A0586
Title: General Bayesian quantile regression of count via generative modeling
Authors: Yuta Yamauchi - Nagoya University (Japan) [presenting]
Genya Kobayashi - Meiji University (Japan)
Shonosuke Sugasawa - Keio University (Japan)
Abstract: Quantile regression is a powerful tool for understanding the distribution of a response variable conditioned on explanatory variables, yet its application to count data remains challenging due to discreteness and model inflexibility. A novel Bayesian quantile regression method is proposed for count data that overcomes these limitations by nonparametrically modeling the joint distribution of latent responses and covariates. A continuous latent variable is introduced to associate with the discrete response, and the joint distribution of the latent variable and covariates is modeled nonparametrically using a Pitman-Yor process mixture. This approach enables flexible modeling of the conditional distribution without restrictive parametric assumptions.
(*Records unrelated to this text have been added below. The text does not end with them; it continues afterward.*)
## Al2SiTe (I-42d)
ML-r²SCAN+rVV10 results
remark: without LO-TO splitting
top optical phonon: 468 cm⁻¹

## Cr3La2Fr6S12O3 (Pm)
ML-r2SCAN results
remark: without LO-TO splitting
top optical phonon: 850 cm⁻¹

## MoCl (P63/mmc)
ML-r²SCAN+rVV10 results
remark: without LO-TO splitting
top optical phonon: 322 cm⁻¹

## CdHgS2 (C2/m)
ML-r²SCANh results
remark: without LO-TO splitting
top optical phonon: 364 cm⁻¹

## CuAu2PTe4 (Cm)
ML-r²SCAN+rVV10 results
remark: without LO-TO splitting
top optical phonon: 315 cm⁻¹

## MoFe2O6 (C2/c)
ML-r²SCAN+U results
remark: without LO-TO splitting
top optical phonon: 916 cm⁻¹

## LuZrTaO6 (Pc)
ML-HSE06 results
remark: without LO-TO splitting
top optical phonon: 834 cm⁻¹

## Sr2Zn2O2SeTe (P3m1)
ML-r2SCAN results
remark: without LO-TO splitting
top optical phonon: 590 cm⁻¹

## C7H11NO5 (P-1)
ML-r2SCAN results
remark: without LO-TO splitting
top optical phonon: 3364 cm⁻¹

## Ti2YRbO6 (R3)
ML-PBE0 results
remark: without LO-TO splitting
top optical phonon: 772 cm⁻¹

## Mo2V2LiNaO12 (R3)
ML-r2SCAN results
remark: without LO-TO splitting
top optical phonon: 989 cm⁻¹

## Ca3Sr3Si2O10 (P-4)
ML-r2SCAN results
remark: without LO-TO splitting
top optical phonon: 953 cm⁻¹

## Gd2Si2O7 (P21/c)
ML-r2SCAN results
remark: without LO-TO splitting
top optical phonon: 1097 cm⁻¹

## Sr3CaSi4O12 (P-1)
ML-HSEsol results
remark: without LO-TO splitting
top optical phonon: 1115 cm⁻¹

## AuRuFeMgNaO5 (Imma)
ML-r²SCAN+U results
remark: without LO-TO splitting
top optical phonon: 679 cm⁻¹

## Ba2LiKTe3 (P21/m)
ML-r²SCANh results
remark: without LO-TO splitting
top optical phonon: 290 cm⁻¹

## GaNd3O6 (Cmc21)
ML-r²SCANh results
remark: without LO-TO splitting
top optical phonon: 656 cm⁻¹

## LuCrSeO6 (C2)
ML-r2SCAN results
remark: without LO-TO splitting
top optical phonon: 737 cm⁻¹

## GeBr2 (Pa-3)
ML-r2SCAN results
remark: without LO-TO splitting
top optical phonon: 191 cm⁻¹

## Sc13Gd3O24 (C2)
ML-r2SCAN results
remark: without LO-TO splitting
top optical phonon: 665 cm⁻¹

## CdBe2Si3O9 (Cmc21)
ML-r2SCAN results
remark: without LO-TO splitting
top optical phonon: 1175 cm⁻¹

## CuFe2V2Nb2O14 (Cmcm)
ML-r²SCAN+U results
remark: without LO-TO splitting
top optical phonon: 961 cm⁻¹

## In9Ge2SbSe3S8 (Cc)
ML-r²SCAN+rVV10 results
remark: without LO-TO splitting
top optical phonon: 352 cm⁻¹

## Mn5Si3O12 (I41/a)
ML-r²SCAN+U results
remark: without LO-TO splitting
top optical phonon: 1009 cm⁻¹

## IrMg4BaC6O17 (P-3m1)
ML-r²SCAN+U results
remark: without LO-TO splitting
top optical phonon: 1579 cm⁻¹

## Lu2La2Ge2Te5Se5 (C2221)
ML-r2SCAN results
remark: without LO-TO splitting
top optical phonon: 258 cm⁻¹

## Cs15K5Np4P18O6 (P21)
ML-r2SCAN results
remark: without LO-TO splitting
top optical phonon: 754 cm⁻¹

## Be27PoS26 (P3m1)
ML-HSE06+D3 results
remark: without LO-TO splitting
top optical phonon: 740 cm⁻¹

## Sn3Hf2Pb5O15 (C2/c)
ML-r2SCAN results
remark: without LO-TO splitting
top optical phonon: 763 cm⁻¹

## BaCaCr2O8 (I-4m2)
ML-r2SCAN results
remark: without LO-TO splitting
top optical phonon: 963 cm⁻¹

## SrNd2O4 (Pnma)
ML-r2SCAN results
remark: without LO-TO splitting
top optical phonon: 588 cm⁻¹

## Hg3Co3Mg2S8 (I-42m)
ML-r2SCAN results
remark: without LO-TO splitting
top optical phonon: 358 cm⁻¹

Conditional quantiles are derived from the joint distribution, and regression effects are inferred through general Bayesian updating. Simulation studies and real data analysis demonstrate that the method significantly outperforms existing techniques, including jittering and continuous Poisson regression, in accurately capturing conditional quantiles and their covariate dependencies. This framework enables accurate estimation of conditional quantiles and flexible modeling of covariate effects, particularly when the underlying distribution of count data is complex or deviates from standard assumptions.